Monitoring Changes in Breath Rate Can Prevent Terror

Monitoring Changes in Breath Rate Can Prevent Terror

This post is also available in: heעברית (Hebrew)

Olga Grosman-Ezrahi

Will crime be abolished in 20 years? Is there a way we can know in advance about the next murder or crime? In recent years great resources were directed to huge projects in the US dealing with just these issues. Dr. Nimrod Kozlovski, a partner in the JVP venture capital fund, explained technologies to predict crime during the Video Analytics conference, organized by I-HLS at the Israeli air force center in Herzliya.

After the US realized that perhaps the solution for crime and terror lies in predicting technologies, countless resources were directed towards research of this field. The massive American project called Precrime completely changed the way we understand the world of crime, seeing as how in the past 2,000 years, punishment for criminals was given after the crime was committed.
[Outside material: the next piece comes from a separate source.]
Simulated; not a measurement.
{"fragment": "SiBr2", "formula": "SiBr2", "face": "C54-TiSi₂(111)", "about": "Part of a network of reactions for the thermal atomic layer deposition of TiSi2 on itself. The slab was cut from the crystal at rev-vdW-DF2's lattice (a = 4.805, b = 8.267, c = 8.541 Å), and is 6.9 Å thick, with its lowest 42% of atoms held and Si outermost. In rev-vdW-DF2 it had the lowest surface energy of 26 endings of 9 low-index faces that aren't polar, each in its smallest cell, at chemical potentials midway between those of the film's equilibria with its two neighbouring solids. In rev-vdW-DF2's tests of this slab with Cl, CO and an adatom, a finer k-mesh than the energies' moved an energy of adsorption by up to 0.01 eV (1.1%), a wider cell (where the site was the same) by 0.006 eV (0.5%), and more held layers by 0.04 eV (3.5%), where the percentages are of those energies' mean size. The film is taken to be this form of the crystal, though it may grow in another, or be amorphous.", "method": "Plane-wave PAW DFT. rev-vdW-DF2 made the structures and vibrations, from starts that learned potentials proposed, and r²SCAN+rVV10, optB88-vdW and RPBE are single points on those structures. optB88-vdW is close kin to rev-vdW-DF2, so their agreement shows little, and RPBE has no dispersion, so it binds large fragments too weakly. A star marks what is adsorbed. Each fragment is alone in its cell on a clean face, where a film that grows is crowded and rough. Energies are electronic, with no zero-point energy unless they say so. The slab is Ti24Si48, with its lowest 30 atoms held, in a cell of 1.36 nm² by 22.5 Å, with a dipole correction. Its k-mesh is 2×2 shifted for structures and 3×3 for energies, which are extrapolated from a Gaussian smearing of 0.2 eV. Each energy had a search for lower electronic states. rev-vdW-DF2's also tested for a magnet, and the other methods have spin only where it found one. Free molecules and solids were relaxed in rev-vdW-DF2 too, in cells and meshes of their own, and each method has one cutoff for them and the slab. Atoms count as bonded within 1.22 times the sum of their covalent radii plus 0.1 Å, and hollows of different stacking aren't told apart.", "search": "The learned potential PET-MAD relaxed 112 starts, which were made by docking it at random sites. It then tried 64 changes to the lowest. Another learned potential relaxed 144 more starts. DFT relaxed 5 of the proposed structures.", "known_errors": ["Against 9 binding energies of H, O and small molecules on Ru, Rh and Ir, derived from measurements, the mean absolute error was 0.33 eV (29% of the mean size) in rev-vdW-DF2, 0.49 (43%) in r²SCAN+rVV10, 0.33 (29%) in optB88-vdW and 0.29 (25%) in RPBE. In rev-vdW-DF2, all of them were too strong. RPBE's error is mostly that of NH₃ and two alkanes, which it binds too weakly or not at all. In rev-vdW-DF2, 7 differences between them of over 0.2 eV (0.61 on average) were 25% off, and 100% had the right sign. So rev-vdW-DF2 missed our pass mark (0.2 eV and 25%, with differences under 50% off and 85% right in sign). Trends between faces are barely tested. No measured case had a halogen, a precursor or a large ligand, or was on Mo or a compound.", "A random 75 early fragments were searched again, about three times as hard and from another seed. In rev-vdW-DF2 that found a state over 0.1 eV lower (3% of a mean formation energy) in 6 of them, by at most 0.8 eV. The larger ones among them had had about 50 to 65 starts on PET-MAD, where later ones have 112."], "first_starts_that_became_something_else_on_PET-MAD": {"SiBr* + Br*": 25, "2 Br* + Si*": 1}, "adsorption_energy_eV": {"reaction": "SiBr2(g) → SiBr2*", "rev-vdW-DF2": -2.04, "r²SCAN+rVV10": -2.28, "optB88-vdW": -1.99, "RPBE": -1.27, "range": "1.01 eV, 53% of their mean size (0.29 eV without RPBE)", "signs": "agree"}, "formation_energy_eV": {"reaction": "2 HBr(g) + SiH4(g) → SiBr2* + 3 H2(g)", "rev-vdW-DF2": -2.26, "r²SCAN+rVV10": -2.22, "optB88-vdW": -2.26, "RPBE": -1.4, "range": "0.86 eV, 42% of their mean size (0.04 eV without RPBE)", "signs": "agree"}, "desorption": {"about": "Whole, by detailed balance with an ideal gas, assuming that every collision sticks with no barrier, on 15 sites a nm². It may react sooner. The adsorbate's atoms vibrate harmonically on a rigid slab, with imaginary modes and those under 50 cm⁻¹ raised to that, which understates the entropy of what is loosely bound.", "°C": [200, 300, 400], "rev-vdW-DF2_zero_point_change_on_adsorbing_eV": 0.03, "free_energy_of_adsorption_at_10_Pa_eV": {"rev-vdW-DF2": [-0.7, -0.44, -0.18], "r²SCAN+rVV10": [-0.94, -0.68, -0.42], "optB88-vdW": [-0.66, -0.39, -0.13], "RPBE": [0.06, 0.33, 0.59]}, "log10_rate_constant_per_s": {"rev-vdW-DF2": [-3.7, -0.1, 2.3], "r²SCAN+rVV10": [-6.3, -2.3, 0.5], "optB88-vdW": [-3.2, 0.3, 2.7], "RPBE": [4.5, 6.6, 8.1], "range": [10.8, 8.9, 7.6], "range_without_RPBE": [3.1, 2.6, 2.2]}}, "in_rev-vdW-DF2": {"bonded": "Si to 2 Si and 1 Ti", "bonds_to_the_slab_Å": {"Si2–Ti(s)": [2.49], "Si2–Si(s)": [2.54, 2.9]}, "own_bonds_Å": {"Br1–Si2": 2.29, "Si2–Br3": 2.28}, "bader_charge_e": -0.31, "bader_charges_e": {"Br1": -0.62, "Si2": 0.94, "Br3": -0.62}, "work_function_eV": {"clean": 4.68, "with_it": 4.89}, "d_band_centre_of_the_bonded_atoms_when_clean_eV": 1.13, "largest_move_of_a_slab_atom_Å": 0.05, "wavenumbers_cm-1": "20 30 35 85 86 143 190 362 406", "poses_and_their_eV_above_it_on_the_structures_mesh": [["Si to 2 Si and 1 Ti", 0.0], ["Si to 1 Si and 1 Ti", 0.05]], "structure_Å": "Br1 0.00 0.00 2.80; Si2 -1.29 -1.19 1.34; Br3 -1.71 -3.04 2.61; Ti(s) -1.97 -0.51 -0.95; Si(s) -0.01 -2.07 -0.67; Si(s) -3.64 -2.20 -0.03"}, "doubts": ["Some of these results are doubtful; see the notes after them."], "notes_on_the_results": {"doubts": ["In DFT 1 of its 5 starts didn't stay whole, and the lowest of those became SiBr* + Br*, so this minimum may be a high and short-lived one, whose energy is no guide to how strongly the face binds it."]}, "run_times": ["a search for a fragment's poses with the learned potential PET-MAD (75 atoms): 292 s on 16 vCPUs (AMD EPYC).", "relaxations with a learned potential, and not DFT (75 atoms): 11 s on one shared H100.", "rev-vdW-DF2 relaxation of a slab, 6 runs (72 to 75 atoms): 25 to 141 s each on 16 vCPUs (AMD EPYC).", "rev-vdW-DF2 single point on a slab, with a search for lower electronic states, 4 runs (72 to 75 atoms): 15 to 202 s each on 16 vCPUs (AMD EPYC).", "r²SCAN+rVV10 single point on a slab, with a search for lower electronic states, 2 runs (72 to 75 atoms): 68 to 141 s each on 16 vCPUs (AMD EPYC).", "optB88-vdW single point on a slab, with a search for lower electronic states, 2 runs (72 to 75 atoms): 23 to 49 s each on 16 vCPUs (AMD EPYC).", "RPBE single point on a slab, with a search for lower electronic states, 2 runs (72 to 75 atoms): 31 to 38 s each on 16 vCPUs (AMD EPYC).", "rev-vdW-DF2 force constants of an adsorbate by finite differences in the DFT code (75 atoms): 204 s on 16 vCPUs (AMD EPYC)."]}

Today, however, may people fail to believe the efficiency of law enforcement due to many failures to enforce tax offenses, internet crimes, etc.

This situation enabled in recent years several fascinating breakthroughs in the field of crime prevention using prediction. So, for example, credit card offenses were prevented, using a search engine that checks the client’s history of transactions up to a certain point and analyzes whether the purchase right there and then is normal. The system checks, among other things, which computer and mail address the client was using before, whether it fits their monthly expenses and so on. If it recognizes anything out of the ordinary it alerts the bank, and the credit card owner will receive a phone call to ensure that it was indeed their transaction. This way, by gathering information, creating profiles and crime patterns and basically predicting the nature of the deal, the system manages to prevent the crime before it takes place.
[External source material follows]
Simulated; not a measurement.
{"formula": "(C8H14N2)Br2", "space_group": "P-1", "property": "orbital make-up of the electronic states", "method": {"name": "r²SCAN+rVV10, with Löwdin's projections of the states", "program": "our DFT code", "known_error": "In our tests on 61 crystals, our DFT code and VASP agreed within 0.05 eV on a centre and 1 point on a share nine times in ten, but another choice of orbitals often changes a share by 10 to 60% of itself, and typically moves a centre by 0.1 eV, or by 0.3 for an early metal's d and 0.7 for a metal's p."}, "notes": ["Our DFT code projects the states on free atoms' orbitals, made orthogonal by Löwdin's method, and our own script averages over energy, so counts and shares are approximate.", "A shell's centre is the mean energy of the middle 80% of its filled states, over all its element's atoms, and its marks are the means around their 10% and 90% points. Its count includes its share of the bonds, so a formally empty shell has one too.", "What a shell has below the lowest energy that is counted, as in the 2s bands of N, O and F, is left out, so its count can be short.", "Energies are from the valence-band top, and states are counted down to −12 eV. A shell may have gaps between its marks, so its centre is a mean and needn't be a level. Weight in a distant band can pull a mark far out, and the centre too.", "The shares of the highest filled and the lowest empty state are means over any states that are degenerate with them. Those within 0.3 eV can differ, since a flatter band nearby can outweigh that state.", "The rest of the states lies in shells that aren't named, such as most elements' outer s, or in no orbital, as between the atoms.", "These states are calculated without spin–orbit coupling, which would split Br 4p.", "The remaining notes are on the crystal's structure and ground state.", "In a crystal of molecules, the gap in r²SCAN+rVV10 was typically 35 to 45% narrower than by G₀W₀ in our tests."], "structure": {"cell": {"a": 4.304, "b": 5.945, "c": 10.347, "alpha": 101.61, "beta": 100.13, "gamma": 96.54}, "sites": [["C", "2i", 0.039, 0.2371, 0.0553], ["C", "2i", 0.1193, 0.9189, 0.8848], ["C", "2i", 0.1573, 0.1566, 0.9409], ["C", "2i", 0.2499, 0.8344, 0.7617], ["H", "2i", 0.0863, 0.0274, 0.3635], ["H", "2i", 0.0733, 0.4218, 0.1003], ["H", "2i", 0.1195, 0.791, 0.5518], ["H", "2i", 0.1688, 0.3175, 0.3798], ["H", "2i", 0.2824, 0.278, 0.8946], ["H", "2i", 0.3117, 0.6603, 0.7563], ["H", "2i", 0.4585, 0.9547, 0.7593], ["N", "2i", -0.0121, 0.1788, 0.3651], ["Br", "2i", 0.3658, 0.7027, 0.3707]], "relaxed_in": "r²SCAN+rVV10", "starting_structure": "a measured one from the Crystallography Open Database"}, "values": {"filled_shells": {"C 2p": {"electrons_per_atom": 2.9, "centre_eV": -4.68, "lower_mark_eV": -9.1, "upper_mark_eV": -1.0}, "H 1s": {"electrons_per_atom": 0.6, "centre_eV": -6.07, "lower_mark_eV": -9.5, "upper_mark_eV": -3.0}, "N 2p": {"electrons_per_atom": 3.9, "centre_eV": -7.68, "lower_mark_eV": -9.1, "upper_mark_eV": -4.5}, "Br 4p": {"electrons_per_atom": 5.7, "centre_eV": -0.57, "lower_mark_eV": -1.2, "upper_mark_eV": -0.1}}, "shares_within_0.3_eV_of_the_valence_band_top_percent": {"Br 4p": 89, "C 2p": 7, "N 2p": 2, "H 1s": 1, "the rest": 1}, "shares_within_0.3_eV_of_the_conduction_band_bottom_percent": {"C 2p": 84, "H 1s": 4, "N 2p": 3, "Br 4p": 1, "the rest": 8}, "shares_of_the_highest_filled_state_percent": {"Br 4p": 93, "C 2p": 4, "N 2p": 1, "H 1s": 1, "the rest": 1}, "shares_of_the_lowest_empty_state_percent": {"C 2p": 85, "H 1s": 3, "N 2p": 3, "Br 4p": 1, "the rest": 8}}, "ground_state": {"method": "r²SCAN+rVV10", "program": "our DFT code", "energy_above_hull_meV_per_atom": 109, "magnetic_order": "none"}, "notes_on_the_results": {"notes": ["The remaining notes are on the crystal's structure and ground state.", "Its volume ends 5% smaller than in the measured structure from which it began. The calculation leaves out thermal and zero-point expansion."]}, "run_times": {"this_property": ["Our DFT code, r²SCAN+rVV10 single point with density of states (26 atoms, 90 k-points, 780-point k-mesh for the density of states): 29 s on 16 vCPUs (AMD EPYC)."]}}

Another fascinating system meant to prevent crime is called FAST (Future Attribute Screening Technology). The system builds an integrative picture based on continuous video footage and sensors documenting human behavior from afar. It can detect physiological and behavioral indicators in humans that usually suggest a suspicious behavior and can alert a possible malicious intention to commit a crime or an act of terror. These parameters include dry lips, sweat, rapid breathing patterns, change in voice tempo or eye movement and more. The indicators, examined using external sensors, are compared to normal behavioral patterns of the average, calm person and point out suspicious individuals, to whom security services can be directed in just moments.
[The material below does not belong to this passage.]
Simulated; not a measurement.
{"formula": "Pt0.619Ti0.381Se2", "space_group": "P-3m1", "property": "random alloy", "of": {"alloy": "Pt1-xTixSe2", "x": 0.381}, "method": {"name": "r²SCAN+rVV10 on a special quasirandom cell of 63 atoms, at 0 K and without the entropy of mixing; the gap is HSE06's without spin–orbit coupling, from that cell's highest filled level to its lowest empty one", "program": "The DFT code, and icet 4.0 for the arrangement", "known_error": "In our tests on nine compounds of Pd, Pt or Ir without moments, none an oxide, fluoride or chloride, HSE06 missed the measured gap by 0.3 eV on average, either way."}, "notes": ["The gap is that of one small arrangement, whose outermost levels may lie on a few atoms, so it can differ in a larger cell.", "Spin–orbit coupling is left out, which may narrow the gap.", "The distances are means over each shared site's 6 nearest atoms.", "The formation energy is relative to fcc Pt, ω-Ti (lower in r²SCAN+rVV10 than its usual form) and trigonal Se."], "caution": "Some of these results are doubtful; see the notes after them.", "structure": {"cell": {"a": 3.602, "c": 5.951}, "sites": [[{"Pt": 0.619, "Ti": 0.381}, "1a", 0, 0, 0], ["Se", "2d", "1/3", "2/3", 0.2418]], "relaxed_in": "r²SCAN+rVV10", "starting_structure": "one between the relaxed PtSe2 and TiSe2, both begun in the structure of PtSe2, which is a measured one from the Crystallography Open Database"}, "values": {"band_gap_eV": 0.94, "mixing_energy_meV_per_atom": 39.1, "interaction_parameter_eV_per_shared_site": 0.497, "formation_energy_eV_per_atom": -0.732, "net_spin_moment_μB_per_atom": 0.0, "density_g_per_cm3": 7.37, "volume_Å3_per_atom": 22.29, "volume_above_vegards_law_percent": 3.4, "mean_nearest_neighbour_distances_Å": {"Pt–Se": 2.52, "Ti–Se": 2.57}}, "ground_state": {"method": "r²SCAN+rVV10", "program": "dft", "energy_above_hull_meV_per_atom": 39}, "notes_on_the_results": {"notes": ["TiSe2 keeps this space group, but differs much from PtSe2 in its atoms' places or its cell's shape, and the mixing energy and Vegard's law are taken from that form.", "Neither end member was found to have moments, and the cell was started with parallel spins on Pt. Another cell, which was started without spin, gave a mixing energy of 39.1 meV per atom, at x = 0.381. No other start was tried, so a lower state may exist.", "The cell ended with next to no moment.", "The structure is the supercell's average, in PtSe2's symmetry, and the atoms lie up to 0.38 Å from its sites. A learned potential took the relaxation's first steps, and DFT finished it."]}, "run_times": {"this_property": ["r²SCAN+rVV10 single point, 4 runs (3 atoms): from 4 s (700 k-points, light settings) to 6 s (700 k-points, spin-polarised, light settings) on 4 vCPUs, summing to 21 s.", "r²SCAN+rVV10 relaxation, 3 runs (3 atoms): from 8 s (288 k-points, 8 steps) to 38 s (3,888 k-points, 6 steps) on 4 vCPUs (Intel Xeon), summing to 65 s.", "r²SCAN+rVV10 single point with band energies, 3 runs (3 atoms, 864 k-points): from 6 s (bands at 14 k-points) to 18 s (bands at 1,251 k-points) on 4 vCPUs, summing to 34 s.", "r²SCAN+rVV10 single point with density of states (3 atoms, 2,673 k-points): 13 s on 4 vCPUs (Intel Xeon 6975P-C).", "r²SCAN+rVV10+SOC single point with density of states (3 atoms, 2,673 k-points): 25 s on 4 vCPUs (Intel Xeon 6975P-C).", "r²SCAN+rVV10+SOC single point with band energies (3 atoms, 2,673 k-points, bands at 11 k-points): 55 s on 4 vCPUs (Intel Xeon Platinum 8259CL).", "The learned potential PET-MAD, first guess at the structure, which DFT may not use (3 atoms): 11 s on 4 vCPUs (AMD EPYC).", "r²SCAN+rVV10 single point, 5 runs (3 atoms): from 6 s (576 k-points, light settings) to 9 s (576 k-points, spin-polarised, light settings) on 4 vCPUs, summing to 38 s.", "r²SCAN+rVV10 single point, 2 runs (63 atoms, 80 k-points): 3.0 to 3.1 min each on 16 vCPUs (AMD EPYC).", "r²SCAN+rVV10 relaxation, 3 runs (3 atoms): from 9 s (288 k-points, 5 steps) to 16 s (648 k-points, 7 steps) on 4 vCPUs (Intel Xeon), summing to 35 s.", "r²SCAN+rVV10 relaxation, 4 runs: from 11 s (3 atoms, 3,600 k-points, 7 steps) to 5.7 min (63 atoms, 36 k-points, spin-polarised, 4 steps) on 16 vCPUs (AMD EPYC), summing to 15 min.", "r²SCAN+rVV10 single point with band energies, 2 runs (3 atoms, 847 k-points): 7 s (bands at 26 k-points) and 11 s (bands at 348 k-points) on 4 vCPUs.", "r²SCAN+rVV10 single point with band energies, 5 runs: from 8 s (3 atoms, 847 k-points, bands at 1,356 k-points) to 8.4 min (63 atoms, 18 k-points, bands at 96 k-points) on 16 vCPUs (AMD EPYC), summing to 19 min.", "The learned potential PET-OMat, relaxations of the shaken end members, with the choice of their supercell (63 atoms): 26 s on 4 vCPUs (AMD EPYC).", "icet and the learned potential PET-OMat, search for a special quasirandom structure, and its relaxation to start DFT from (63 atoms): 63 s on 4 vCPUs (AMD EPYC).", "r²SCAN+rVV10 relaxation, unconverged, 2 runs (63 atoms, 36 k-points, 7 steps): 5.1 min and 11 min (spin-polarised) on 16 vCPUs (AMD EPYC).", "HSE06 single point with band energies (63 atoms, 4 k-points, bands at 3 k-points): 3.4 min on 32 vCPUs (AMD EPYC).", "HSE06 single point (63 atoms, 4 k-points): 72 s on 32 vCPUs (AMD EPYC).", "Together these used 18 vCPU-hours.", "Of these, the runs added for a random alloy's supercell (methods run: r²SCAN+rVV10, a learned potential, HSE06) used 18 vCPU-hours.", "A calculation may also rest on runs that weren't added for it.", "Its runs, timed or not, include those on its pure end members."]}}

Today some of these inspections are being done by security personnel at the Ben-Gurion Airport, but the goal is to have a computer program do it automatically. The system’s accuracy reaches about 85%, relying on a statistical level, so you can’t say that it is perfect but it’s definitely a start from which the only way to go is up.

The systems owe their success to a number of different factors which were also developed in recent years, such as sensors broadcasting all the data to the process point in real time from a distance. But don’t think that is where the line is drawn, as more ideas for more innovative technologies in crime and terror prediction, such as using MRI images, are already taking form.